With a new X-Files miniseries underway, perhaps now would be a good time to revisit one of the X-Files most relevant characters: Alex Krycek, my rebuttal to all conspiracy theories.
Worst disgruntled employee ever.
The X-Files storyline centered on the dealings of a group of government insiders known as “The Syndicate.” The conspiracy theory equivalent would be something like The Bilderberg Group — Globalists who conspire to rig markets and stage world events — but for every “Smoking Man” there must be dozens, if not hundreds, of pawns like Alex Krycek.
Anyone familiar with the series knows that the Krycek character began as a triggerman for The Syndicate, but when another operative failed to assassinate him, he went rogue, becoming a loose end and a real pain-in-the-ass for our TV antagonists.
Whenever I hear conspiracy theorists speculate about clandestine operations carried out in secret by the US government, I think of Alex Krycek. All it took was ONE disgruntled former employee to unravel the The Syndicate’s human experimentation operation in Russia.
When the world’s most powerful group can’t contain the actions of a former operative to the point that they risk implosion or exposure, that’s the Krycek Effect.

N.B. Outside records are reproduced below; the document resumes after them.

DFT results

When Cu2HgSnTe2Se2 (C2) is calculated with HSEsol, the volume is 26.5 Å³/atom. When orthorhombic AgPSe (Pnma, orthorhombic) is calculated with DFT (r2SCAN), the volume is 22.8 Å³/atom. We ran r2SCAN+rVV10 on orthorhombic Sc4O4S3 (Amm2, orthorhombic) and found that its volume is 14.0 Å³/atom. When monoclinic CuMo2O7 (P2/c, monoclinic) is calculated with DFT (r2SCAN), the volume is 15.2 Å³/atom. We ran r2SCAN+rVV10 on monoclinic Sc5Ge2 (C2/c, monoclinic) and found that its volume is 21.6 Å³/atom. We ran DFT (r2SCAN) on monoclinic Re3Ni7 (C2/m, monoclinic) and found that its volume is 11.8 Å³/atom. When triclinic MnGa11Se30 (P1, triclinic) is calculated with r2SCAN+rVV10, the volume is 25.1 Å³/atom. We ran r2SCAN+rVV10 on AlSbI6 (P21/m) and found that its volume is 49.6 Å³/atom. As measured, AlSbI6 (C2/m) has a volume of 43.04 Å³/atom (diffraction).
Calculated properties

Within HSE06, Mg2ZrN2 (space group P-3m1, #164) (-3% uniaxial deformation along [0001], cell otherwise fixed) (remark: without LO-TO splitting) is found to have a highest zone-center phonon of 530 cm-1.

Within LDA, NaBrCl2 (space group R-3m, #166) (remark: without LO-TO splitting) is found to have a highest zone-center phonon of 277 cm-1.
PtAu8 [I4/mmm]; PBEsol; lowest optical phonon frequency at Γ (imaginary shown as negative) 73.46 cm^-1
Ca2NiCuSn4 [Amm2], (010) surface, 10.9 Å film; r2SCAN+rVV10; E_vac − EF 3.90 eV
(101)-oriented Li6S2Se surface [I4/mmm, no. 139], 15.8 Å film; r2SCAN; electron affinity 1.47 eV
AgNCO [Cmcm], Cr substituting for Ag, 25% Cr; DD-r2SCANH (remark: doubtful: the moment doesn't fit the electron count, so bands are partly filled on this k-mesh); calculated widest DOS gap near the Fermi level EF 1.817 eV; calculated HOMO-LUMO energy gap ΔEHL 0.000 eV; net spin magnetization integrated over the cell 3.833 μ_B; maximum site-projected spin moment 3.380 μ_B; vs expt.: undoped AgNCO (Cmcm): optical gap 4.0 eV (optical)
(11-20)-oriented CCr2Ga surface [R-3m, no. 166], 4.3 Å film; PBEsol; net magnetic moment μ 0.50 μ_B/atom
Al8CoPt2Ru5 [I4/mmm, no. 139]; PET-OMat-S (machine-learned potential); polycrystalline transverse sound velocity 3.255 km/s; elastic-constant Debye temperature TD 453.1 K
O6OsRa2Y [Fm-3m, no. 225], nitrogen-for-oxygen substitution, 1 in 18; BEEF-vdW (remark: not the ground state; doubtful); net spin magnetization integrated over the cell 0.297 μ_B; maximum site-projected spin moment 0.366 μ_B
Cu2Sn4Sr3 [C2/m, no. 12]; r2SCAN; N(E) within ~0.2 eV of EF 0.465 states/eV per atom
LaNi4Si2 [I4/mcm, no. 140]; r2SCAN; N(E) within ~0.4 eV of EF 0.617 states/eV per atom
(100)-oriented Hf2Te surface [C2/m, no. 12], 22.6 Å film; rev-vdW-DF2; N(E) within ~0.2 eV of EF 0.692 states/eV per atom
(100)-oriented In8Sn3 surface [C2/m, no. 12], 10.2 Å film; r2SCAN; N(E) within ~0.2 eV of EF 0.382 states/eV per atom
(110)-oriented ordered CdSe0.5Te0.5 surface [Pmc2_1, no. 26], 11.5 Å film; HSE06; electron affinity 4.00 eV
AsCuIn2Se2 [I-4m2, no. 119]; SOGGA; calculated HOMO-LUMO energy gap ΔEHL 0.000 eV
BGe2Hf6 [P31m, no. 157], tantalum-for-hafnium substitution (14-fold site), 1 in 18; PET-OMat-S (machine-learned potential); substitution energy 0.07 eV
HfSe10Sn4 [P-3m1, no. 164], sulfur-for-selenium substitution (site 2 of 5), 10% S; r2SCAN+D3(BJ); calculated widest DOS gap near the Fermi level EF 0.947 eV; calculated HOMO-LUMO energy gap ΔEHL 0.947 eV
CuSbYb [P6_3/mmc, no. 194], neutral ytterbium monovacancy, 24-atom cell; HSE06 (remark: doubtful); N(E) within ~0.4 eV of EF 0.456 states/eV per atom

When cubic CsPbF3 is calculated with diffusion Monte Carlo on cohesion (with LDA's fixed nodes), the cohesive energy E_coh from diffusion quantum Monte Carlo is 3.92 eV/atom.
When Mo2MnRu4Sn (P4/mmm) is calculated with DFT (r2SCAN), the site magnetic moment (max.) is 3.93 μB, the Js is 0.50 T, the Fermi-level spin polarization magnitude is 13 % and the energy by which FM order is favored over the best competing order is 29.3 meV per magnetic atom.
When monoclinic NaY(CO3)2 (P2, #3) is calculated with DFT (r2SCAN), the calculated VBM–CBM gap is 5.56 eV.
We ran r²SCAN+U on trigonal Mn2UO6 (P-31m, #162) and found that its ΔHf is -2.47 eV/atom.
First-principles data

GFN1-xTB (tight binding) run on Al3PAs2 [I-4m2] finished: elastic constant C44 = 41.22 GPa, Poisson's ratio (Hill average) = 0.301, Vickers hardness (empirical estimate) = 4.717 GPa, longitudinal speed of sound in a polycrystal = 5.713 km/s, transverse speed of sound in a polycrystal = 3.047 km/s, elastic Debye temperature = 364.3 K
DFT-PBE run on MnKRbF4 [I4mm] finished: hole mass (harmonic mean over directions) = 1.210 m_e, largest spin moment on one atom = 4.463 μB
DFT (LDA) run on thortveitite-type indium disilicate, (100) biaxial strain, ε = +1.5% finished: energy relative to the unstrained cell = 3.572 meV/atom, mean in-plane stress, positive in tension = 3.397 GPa
DFT-PBEsol run on CsCl-type AlPd (remark: doubtful) finished: density of states within about 0.2 eV of the Fermi level = 0.471 states/eV per atom, mean Fermi velocity = 5.858 10⁵ m/s
r2SCAN+rVV10 run on VPbS3 [Pm-3m] finished: density of states within about 0.2 eV of the Fermi level = 0.569 states/eV per atom
MACE-MPA-0 (machine-learned potential) run on Nb4CaSrSn2O12 [I4/mmm] finished: lowest optical phonon at the zone centre (negative if imaginary) = -130.0 cm⁻¹
DFT-PBE run on SnHfSi2O8 [I-4m2] finished: formation energy = -2.56 eV per atom
GLLB-SC run on antifluorite lithium oxide (remark: doubtful) finished: mean electron effective mass = 0.58 electron masses
DFT-PBE run on AlIrPt [P3m1] finished: volume = 14.7 Å³ per atom
WC run on CoAg2Cu [Pmm2] finished: net magnetic moment = 0.40 μB per atom
r2SCAN+rVV10 run on BiSbSe3 [R3m] finished: calculated smallest direct gap = 0.356 eV
revPBE run on Sn2LaKO6 [I-42m] finished: calculated smallest direct gap = 1.467 eV
SevenNet-l3i5 (machine-learned potential) run on AlRuLa2O6 [Fm-3m] finished: formation energy = -2.63 eV per atom
B3LYP run on cadmium diarsenide (CdAs2) [I4122], (001) biaxial strain, ε = +1% finished: calculated smallest direct gap = 1.780 eV
DFT-PBE run on rubidium telluride (Rb2Te) [P63/mmc], pressure: 1.5 GPa finished: hole mass (harmonic mean over directions) = 0.428 m_e
DFT-PBE run on In5P2As3 [Imm2] finished: lattice constant a = 4.311 Å, lattice constant b = 21.56 Å, lattice constant c = 6.088 Å, density = 5.052 g/cm³, mean distance to the nearest neighbour = 2.619 Å, shortest distance from In to its first shell of neighbours = 2.589 Å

Task: estimate the r²SCAN result for monoclinic BeK$_2$SiS$_4$ (C2, #5).
Answer: density 2.07 g/cm³, energy above competing phases 11 meV/atom and cohesive energy 4.02 eV/atom

Q: What does HSE06 give for AgPb2BS4 (I-42m)?
A: The calculated band gap is 0.46 eV.

Q: What does r2SCAN+U give for Ba4Co3O9 (Cm)?
A: The volume is 14.3 Å³/atom.

Q: What does r2SCAN+rVV10 give for orthorhombic LaNa$_5$Se$_4$ (I222, #23)?
A: The volume is 29.3 Å³/atom.

Task: estimate the r2SCAN+U result for CoNbCl6 (R-3).
Answer: calculated least direct gap 0.55 eV

Task: estimate the PBE result for triclinic Gd$_3$Na$_2$F$_{11}$ (P1, #1).
Answer: largest atomic moment 6.83 μB, magnetisation 0.35 T and lead of parallel spins over the best other order 0.0 meV per magnetic atom

Task: estimate the r2SCAN+rVV10 result for orthorhombic TlLiTe (Pnma, #62).
Answer: shear modulus 14.4 GPa and Young's modulus 36.6 GPa

Q: What does PBE give for cubic InAu$_2$Nd (Fm$\bar{3}$m, #225) (no spin)?
A: The density is 11.89 g/cm³ and the states at Fermi level is 0.40 per eV per atom.

Q: What does r2SCAN+rVV10 give for hexagonal PtRbP (P$\bar{6}$m2, #187)?
A: The magnetic moment is 0.00 μB/atom.

Q: What does Slack's formula on r2SCAN's elastic constants give for orthorhombic SiNH (Iba2, #45)?
A: The lattice thermal conductivity at 300 K by Slack's formula is 2.3 W/(m K).

Q: What does r²SCAN give for tetragonal strontium metatantalate (P4/mmm, #123)?
A: The density is 7.35 g/cm³ and the cohesive energy is 7.13 eV/atom.

Q: What does r²SCAN give for triclinic VZn$_2$BiO$_6$ (P$\bar{1}$, #2)?
A: The formation energy is -1.92 eV/atom.

Q: What does r2SCAN+U give for Li4AlSbO6 (C2)?
A: The density is 4.25 g/cm³ and the energy above competing phases is -10 meV/atom.

Task: estimate the r2SCAN+rVV10 result for tetragonal cesium copper trichloride (I4/mmm, #139).
Answer: magnetic moment 0.00 μB/atom

Task: estimate the r²SCAN result for monoclinic ZnAg$_2$SiS$_4$ (Pc, #7).
Answer: density 4.36 g/cm³, energy above competing phases -15 meV/atom and cohesive energy 3.58 eV/atom
In the lab, it shows a density of 4.366 g/cm³ (monoclinic, calculated from X-ray cell).

Q: What does r²SCAN give for CsCu2Se3 (Cmcm)?
A: The magnetic moment is 0.00 μB/atom.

At the PBEsol level, the (11-20) surface of Zr3C2 (space group R-3m) (5.0 Å film) shows a calculated E_g of 0.00 eV.
At the PBEsol level, the ordered Cd0.2Hg0.8Te (100) surface (space group Imm2) (thickness t = 9.2 Å) shows a calculated E_g of 0.75 eV. In experiments on bulk Cd0.2Hg0.8Te (alloy, F-43m), the band gap is 0.15 eV (295 K, standard empirical value).
At the HSE06 level, a slab model of the (110) surface of BaCaZn (ca. 11 Å thick, outermost barium exchanged for europium) shows a calculated E_g of 0.00 eV.
According to HSE03, the SrAuAs (110) surface (space group I4_1md) (thickness t = 4.6 Å) has a calculated E_g of 0.35 eV.
According to HISS, the Ir2AuZn3 (110) surface (space group P4/mmm) (thickness t = 8.7 Å) has a calculated E_g of 0.00 eV.
At the HSE06 level, Pd2Au2Bi (space group P4/mbm) shows a calculated E_g of 0.00 eV.
According to HSE06, the LaNi2BiAs (100) surface (space group P4/nmm) (thickness t = 4.4 Å) has a calculated E_g of 0.00 eV.
According to HSE06, BaNiGa2 (space group P21/m) has a calculated E_g of 0.00 eV.
According to HSEsol, CsAuH3 (space group I4/mmm) has a calculated E_g of 3.68 eV.
At the HISS+SOC level, the (10-10) surface of Y2Pt4InGa (space group P-3m1) (7.7 Å film) shows a calculated E_g of 0.00 eV.
At the LDA level, Mo3InS3 (space group P63/m) shows a calculated E_g of 0.00 eV.
According to HSEsol, the (100) surface of In2GaAs2Sb (space group I-4m2) (4.3 Å film) has a calculated E_g of 1.24 eV.
At the mBJ level, LuScH2O2Se2 (space group Pm) shows a calculated E_g of 2.38 eV.
According to PBEsol, the Ra2AuO3 (010) surface (space group Immm) (thickness t = 8.9 Å) has a calculated E_g of 1.55 eV.
According to r²SCAN+rVV10, ScGeBiTe4 (space group R3m) has a calculated E_g of 0.82 eV.
At the r2SCAN level, the K2MgH3F (010) surface (space group Immm) (thickness t = 10.1 Å) shows a calculated E_g of 3.11 eV.
According to HSE06, BiSF (space group P6_3mc) has a calculated E_g of 2.34 eV.
At the HSE06 level, the Y3Se2 (11-20) surface (space group R-3c) (thickness t = 13.7 Å) shows a calculated E_g of 0.00 eV.
According to r2SCAN, the MnPd4 (110) surface (space group I4/m) (thickness t = 4.3 Å) (remark: not the ground state) has a calculated E_g of 0.00 eV.
According to HSE03, the YScN2 (010) surface (space group C2/m) (thickness t = 9.9 Å) has a calculated E_g of 1.45 eV.
At the HSE06 level, a (10-10) film of ScRuIn (about 11 Å thick (on the ordered crystal's own axes), with Si for the outermost In) shows a calculated E_g of 0.00 eV.
According to r2SCAN, BaInAgSSe2 (space group Cmcm) has a calculated E_g of 0.58 eV.
At the HISS level, iron disilicide (space group P4/mmm) shows a calculated E_g of 0.00 eV. In the lab, FeSi2 (β, Cmce) shows a band gap of 0.87 eV (pseudo-direct, approximate).
According to HSE06, Au4Cu2Zn3 (space group C2/m) has a calculated E_g of 0.00 eV.
According to HISS, the MgZn2Te3 (110) surface (space group C222_1) (thickness t = 17.7 Å) has a calculated E_g of 2.93 eV.
At the r²SCAN+SOC level, Nb2W6Mo3 (space group C2/m) shows a calculated E_g of 0.00 eV.
According to HSE06, WSnS2Se2 (space group Cm) has a calculated E_g of 0.00 eV.
At the r2SCAN level, the (010) surface of CaNb2O6 (space group C2/m) (5.7 Å film) shows a calculated E_g of 3.83 eV.
According to PBEsol+DMFT, CoAs2O6 (space group P-31m) (remark: not the ground state) has a calculated E_g of 3.19 eV.
According to HISS, the Ti2Rh (110) surface (space group I4/mmm) (thickness t = 10.7 Å) has a calculated E_g of 0.00 eV. Measurements on bulk Ti2Rh (phase not stated) find a band gap of 0 eV (a metal, no gap).
According to PBEsol+DMFT, CoFe2Se4 (space group C2/m) has a calculated E_g of 0.00 eV.
According to HSE06, a slab model of the (001) surface of ScZr8 (approximately 9 Å thick) has a calculated E_g of 0.00 eV.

Calculated properties

When an In atom (bonded to 4 O; to 5 O without the defect; 3.28 Å from the defect) at an O vacancy holding one H (charge -1; as H on metal; the missing O was bonded to 1 In, 1 Ga and 1 Zn; nearest metals Zn at 1.6 Å, Ga at 2.0 Å, In at 2.5 Å, Ga at 3.2 Å and Zn at 3.7 Å) in low-density amorphous InGaZnO₄ (4.75 g/cm³) is calculated with r²SCAN (remark: such values missed their lab check, which had only other elements; a learned potential made the glass; metals trap two of the electrons, and in HSE06 such forms are almost never as stable as charge +1), the quadrupole coupling C_Q of ¹¹⁵In is -247 MHz and the field-gradient asymmetry η is 0.23.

Computed values

Compound; Space group; System; Method; Result
MnCoC₂O₆; R-3; -; PET-OMat-S (machine-learned potential); "G_VRH 50.22 GPa; isotropic Young's modulus in the Voigt–Reuss–Hill (VRH) scheme 129.7 GPa; elastic constant C11 214.1 GPa; elastic constant C12 79.76 GPa; elastic constant C13 65.29 GPa; elastic constant C33 123.7 GPa"
W3AlC2; P63/mmc; -; PET-OMat-S (machine-learned potential); "G_VRH 101.8 GPa; isotropic Young's modulus in the Voigt–Reuss–Hill (VRH) scheme 266.4 GPa; elastic constant C11 356.2 GPa; elastic constant C12 140.0 GPa; elastic constant C13 190.7 GPa; elastic constant C33 326.2 GPa"
SnGe; F-43m; -; WC; "G_VRH 30.14 GPa; isotropic Young's modulus in the Voigt–Reuss–Hill (VRH) scheme 75.86 GPa; energy difference ΔE with respect to the P-3m1 phase -96.25 meV/atom; Poisson's ratio (Hill) 0.258; Vickers hardness HV from an empirical formula 4.552 GPa; longitudinal acoustic velocity (polycrystalline average) 4.123 km s⁻¹"
InGa₃N₃As; P3m1; -; GFN1-xTB (tight binding); "G_VRH 31.75 GPa; isotropic Young's modulus in the Voigt–Reuss–Hill (VRH) scheme 83.91 GPa; elastic constant C11 121.2 GPa; elastic constant C12 52.50 GPa; elastic constant C13 52.83 GPa; elastic constant C33 149.6 GPa"
ScAlB₂N₄; P1; P1 order with 67% unlike pairs; MACE-MPA-0 (machine-learned potential); "G_VRH 49.34 GPa; isotropic Young's modulus in the Voigt–Reuss–Hill (VRH) scheme 131.3 GPa; largest normal-mode wavenumber at the simulation cell's Brillouin-zone center 1180 cm^-1; Poisson's ratio (Hill) 0.330; longitudinal acoustic velocity (polycrystalline average) 8.336 km s⁻¹; transverse acoustic velocity vT in polycrystalline form 4.197 km s⁻¹"
Hf₃Si₅C₄Ge₄; Pm; -; PET-OMAD-S (machine-learned potential); "G_VRH 48.75 GPa; isotropic Young's modulus in the Voigt–Reuss–Hill (VRH) scheme 128.8 GPa"
Co₂NiIn₃; P-3m1; -; PET-OMat-S (machine-learned potential); "G_VRH 40.26 GPa; isotropic Young's modulus in the Voigt–Reuss–Hill (VRH) scheme 108.3 GPa; elastic constant C11 188.7 GPa; elastic constant C12 87.50 GPa; elastic constant C13 71.96 GPa; elastic constant C33 205.9 GPa"
Na₃AsS₃ (trisodium trithioarsenite); R3c; -; PET-MAD-S 1.6 (machine-learned potential); "G_VRH 13.79 GPa; isotropic Young's modulus in the Voigt–Reuss–Hill (VRH) scheme 34.95 GPa; elastic constant C11 51.86 GPa; elastic constant C12 23.11 GPa; elastic constant C13 14.97 GPa; elastic constant C33 28.60 GPa"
First-principles data

gaseous WOS2, name: oxodisulfidotungsten by binary-encounter-Bethe (BEB) theory on Hartree-Fock orbitals with an ωB97M-V threshold (remark: not checked against measurements; Hartree-Fock's electronic state may differ from DFT's) -> total ionisation cross section σ_ion for 70 eV electrons 12.7 Å², total ionisation cross section σ_ion for 100 eV electrons 12.2 Å², total ionisation cross section σ_ion for 200 eV electrons 9.48 Å², total ionisation cross section σ_ion for 500 eV electrons 5.51 Å², total ionisation cross section σ_ion for 1000 eV electrons 3.33 Å²
antipolar o-Hf0.5Zr0.5O2 (Pbca) with 6.25% Y cation substitution compensated by 1.56% vacancies on the O sublattice, Hf15Zr15Y2O63 SQS supercell, one configuration, matched to the polar phase's (001) plane at -2% biaxial strain, own lowest-energy orientation by DFT (PBEsol) (remark: not checked against measurements) -> pseudocubic short-axis length 4.949 Å, length of the middle pseudocubic axis 5.148 Å, longest pseudocubic lattice parameter 5.256 Å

Simulation summary

Q: What does r²SCAN+rVV10 give for Pnma MoO3(100) on I-42d CaGeN2(110)?
A: The W_sep is 0.669 J/m², the smallest cross-interface atomic separation is 2.35 Å and the interface dipole is 2.11 eV.

Q: What does r²SCAN+rVV10 with HSE06 band edges give for P-4m2 InGaSb2 (001) [zincblende (100)] on top of Fm-3m LiI (100)?
A: The valence band offset ΔEv (positive if lower in LiI) is 2.04 eV and the conduction band offset ΔEc (positive if lower in LiI) is -2.81 eV.

Task: estimate the r²SCAN+rVV10 result for a film of Fm-3m Al (110) on P2/c YTaO4 (001), fit 4.
Answer: smallest cross-interface atomic separation 1.82 Å and interface dipole 0.338 eV

Q: What does r²SCAN+rVV10 give for P-6m2 MoC(10-11) on R-3m Ca2PI(0001) (remark: this method failed a lab check: work of separation)?
A: The W_sep is 0.470 J/m².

Calculated properties

1. TaW2Mo5 in I4/mmm: r²SCAN volume 16 Å³/atom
InCoF₆ (space group R-3, #148), neutral In interstitial (Inᵢ), periodic cell with 32 atoms by PBEsol -> density of states within about 0.4 eV of the Fermi level 0.372 states/eV per atom, spin polarisation near the Fermi level -99.93 %, net spin moment of the cell 13 μB, largest spin moment on one atom 2.864 μB
SrLa2Ni9 (space group R-3m), neutral Ni vacancy (site 2 of 3), 36-atom cell by PBEsol -> mean outward shift of the defect site's first shell of neighbours 0.065 Å, largest shift of a host atom 0.286 Å
NbN (niobium nitride) (space group I4₁md, #109), (110) face, 5.1 Å thick by r2SCAN -> electron affinity 2.70 eV
Ag₂CdSiS₃Se (space group Cm, #8) by WC (remark: doubtful: it includes the strain energy of another functional's geometry) -> formation energy -0.41 eV/atom
Pb₈S₃SeTe₄ (space group R-3m, #166), Cd replacing Pb (Cd_Pb) (next to 2 S, 1 Se and 3 Te), 1 out of 16 by r2SCAN -> calculated widest gap near the Fermi level 0.877 eV, calculated gap between filled and empty levels 0.877 eV
Zr₆PS₉Te₂, two-dimensional crystal, middle dopant–dopant configuration by PBEsol (remark: doubtful: the reference from which the result counts may be unsound) -> interaction energy of the pair (negative for attraction) -0.318 eV
TlPbBr3 (space group Cmcm) by HSE06 -> calculated widest gap near the Fermi level 3.285 eV, calculated gap between filled and empty levels 3.285 eV
Hf8Ni6CuAu (space group Cm) by PBEsol -> density of states within about 0.4 eV of the Fermi level 0.754 states/eV per atom, energy of mixing from Hf4Ni3Au and Hf4Ni3Cu in the Pm structure -0.798 meV/atom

Computed values

DFT (r2SCAN) predicts that MgCd4S5 in R3m (-3.6% biaxial strain in the (11-20) plane) has an atomic volume of 24.0 Å³ per atom.

MACE-MPA-0 (machine-learned potential) gives orthorhombic Bi4 La3 Y1 in Cmmm an atomic volume of 35.8 Å³ per atom.

PET-OMat-S (machine-learned potential) gives tetragonal Hf1 Ir2 Si2 in I4/mmm an atomic volume of 15.6 Å³ per atom.

DFT (PBEsol) predicts that rhombohedral As1 Cd1 Ga1 S1 in R3m (-2% equibiaxial strain in (0001)) has an atomic volume of 22.9 Å³ per atom.

vdW-DF3-opt2 predicts that Zn3S2Se in Immm has an atomic volume of 17.1 Å³ per atom.

N12 gives rhombohedral Ge1 Mg1 N2 in R-3m an atomic volume of 9.2 Å³ per atom.

DFT-LDA predicts that rhombohedral C2 Ge3 Si5 in R3m (at a pressure of 6 GPa) has an atomic volume of 15.1 Å³ per atom.

hybrid DFT (HSE06) gives rhombohedral GeTe an atomic volume of 27.6 Å³ per atom. Experimentally, GeTe (Fm-3m) has a volume of 26.81 Å³/atom (diffraction).

SevenNet-0 (machine-learned potential) predicts that LiTaN2 in R-3m has an atomic volume of 10.7 Å³ per atom.

DFT-LDA gives cubic Ge1 Li1 Pd1 Y1 in F-43m an atomic volume of 16.2 Å³ per atom.

DFT (r2SCAN) predicts that orthorhombic Al1 N4 Sc2 Y1 in Cmmm has an atomic volume of 11.5 Å³ per atom.

DFT (r2SCAN) predicts that cubic N1 Zn1 Zr3 in Pm-3m has an atomic volume of 17.4 Å³ per atom.

DFT (r2SCAN) gives triclinic Au1 In2 Lu1 O6 in P-1 an atomic volume of 12.7 Å³ per atom.

HSE06+D3 predicts that monoclinic P1 S1 in C2/c (at a pressure of 1 GPa) has an atomic volume of 22.4 Å³ per atom. Experiment gives P1 S1 (C2/c) at ambient pressure a volume of 23.57 Å³/atom (diffraction).

DFT-LDA gives orthorhombic Hf1 Ni1 Si3 Zr1 in Amm2 an atomic volume of 15.6 Å³ per atom.

PET-OMAD-S (machine-learned potential) predicts that triclinic Ga3 Hf2 N3 Zr4 in P1 has an atomic volume of 15.6 Å³ per atom.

Ge(001) contacted by PdPb<sub>2</sub> by r²SCAN with HSE06 band edges (remark: this method failed its lab check) → electron Schottky barrier 0.66 eV, hole Schottky barrier -0.01 eV
KTaO3/SrZr0.75Ge0.25O3 on SrZr0.75Ge0.25O3(001) by a dielectric-dependent hybrid+SOC → valence-band edge of KTaO<sub>3</sub> above that of SrZr<sub>0.75</sub>Ge<sub>0.25</sub>O<sub>3</sub> 0.145 eV, calculated energy gap of KTaO<sub>3</sub> 3.682 eV, calculated energy gap of SrZr<sub>0.75</sub>Ge<sub>0.25</sub>O<sub>3</sub> 5.997 eV
BiSi/a-HfO<sub>2</sub> gate stack by r²SCAN (remark: a learned potential made the glass) → Φ<sub>m</sub>,vac (separated metal slab) 4.289 eV, W<sub>sep</sub> (unrelaxed) 0.629 J m-2
Zr(0001) on a TiTe<sub>2</sub>(0001) substrate by r²SCAN+rVV10 → ideal work of separation 1.90 J m-2, d<sub>min</sub> (film–substrate) 2.85 Å, junction contact potential -0.65 eV
2D heterostructure Mo<sub>0.75</sub>W<sub>0.25</sub>Se<sub>2</sub>/HfSeS by r²SCAN+rVV10 with HSE06 band edges → conduction-band edge of Mo<sub>0.75</sub>W<sub>0.25</sub>Se<sub>2</sub> above that of HfSeS 0.949 eV
P incorporated on the As sublattice at the AlAs-on-GaAs(001) interface, sheet concentration of 1.56×10¹⁴ atoms/cm² by HSE06 → energy at the As site in bulk GaAs relative to the main interface site 0.11 eV, impurity energy on the As sublattice in the first atomic plane of GaAs, referenced to the principal interfacial site 0.05 eV, E<sub>rel</sub> (As site, AlAs atomic layer 2, main interface site = 0) 0.00 eV, energy at the As site in bulk AlAs relative to the main interface site 0.00 eV
BAs(001) contacted by LaGe by r²SCAN with HSE06 band edges (remark: this method failed its lab check) → electron Schottky barrier 1.08 eV, hole Schottky barrier 0.68 eV
2D heterostructure WSTe/MoTeSe by HSE06 with r²SCAN's spin-orbit shift → calculated energy gap of MoTeSe 1.592 eV, calculated energy gap of WSTe 1.649 eV
Cu(001) on N-ended TaN(10−12) (tungsten carbide structure) by r²SCAN+rVV10 → ideal work of separation 2.07 J m-2, adhesion work (no more than twice the surface energy of the metal) 2.07 J m-2, Young contact angle θ<sub>Y</sub> 89 °, vertical distance across the interface 1.61 Å
Zr<sub>3</sub>Te(110) on a Pt<sub>3</sub>Ge(112) substrate by r²SCAN+rVV10 → ideal work of separation 5.54 J m-2, d<sub>min</sub> (film–substrate) 2.64 Å, junction contact potential -1.50 eV
Fe2P-type Pd<sub>2</sub>Si(0001)–CuAu(101) interface by r²SCAN+rVV10 → ideal work of separation 2.54 J m-2, adhesion work (no more than twice the surface energy of the metal) 2.54 J m-2, Young contact angle θ<sub>Y</sub> 37 °, vertical distance across the interface 1.91 Å
CaTi<sub>2</sub>O<sub>4</sub>(021) on an AlSb(110) substrate by r²SCAN+rVV10 with HSE06 band edges (remark: this method failed a lab check: a barrier's change between two metals on one substrate) → electron Schottky barrier 0.92 eV, hole Schottky barrier 0.63 eV
Co2Si-type Ni<sub>2</sub>Si(210)–Ir(001) interface by r²SCAN+rVV10 → vertical distance across the interface 1.62 Å
AgGaTe<sub>2</sub>(101) on a cubic GaN(110) substrate by r²SCAN+rVV10 → ideal work of separation 0.70 J m-2, d<sub>min</sub> (film–substrate) 1.95 Å, interfacial dipole 0.16 eV
P-3m1 SiTe2(0001) on Cm AlGa3N4(010) [wurtzite (11-20)] by r²SCAN+rVV10 with HSE06 band edges (remark: this method failed a lab check: a barrier's change between two metals on one substrate) → electron Schottky barrier 2.50 eV, hole Schottky barrier 1.23 eV
AlInAs<sub>2</sub>(100) [zincblende (110)] on a ZnTe(110) substrate by HSE06 (remark: not checked against measurements) → valence-band edge of AlInAs<sub>2</sub> above that of ZnTe -0.09 eV, conduction-band edge of AlInAs<sub>2</sub> above that of ZnTe -0.72 eV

Consider any of the numerous points of just the 9/11 conspiracy: holograms, nanothermite dust, radio-controlled missiles, decoy planes, video-doctoring, mass-execution, mass-relocation, etc. For the 9/11 conspiracy theory to be true, it must’ve involved THOUSANDS of operatives… triggermen, pilots, technicians, VFX compositors, witness protection specialists, etc.
But not ONE Alex Krycek?!
There are some conspiracy theorists who believe that the “Kryceks” of the real world work in isolation, blindly following orders, with no understanding of the bigger picture. In other words, the old Nuremberg defense, “Befehl ist befehl.” But how can rational people accept the cognitive dissonance: These agents must be inhumanly-skilled in complicated, multi-national intelligence operations, but NEVER recognize the result of their actions?! I’m sure the inevitable lunatic fringe answer involves some Jason Bourne/mind control program.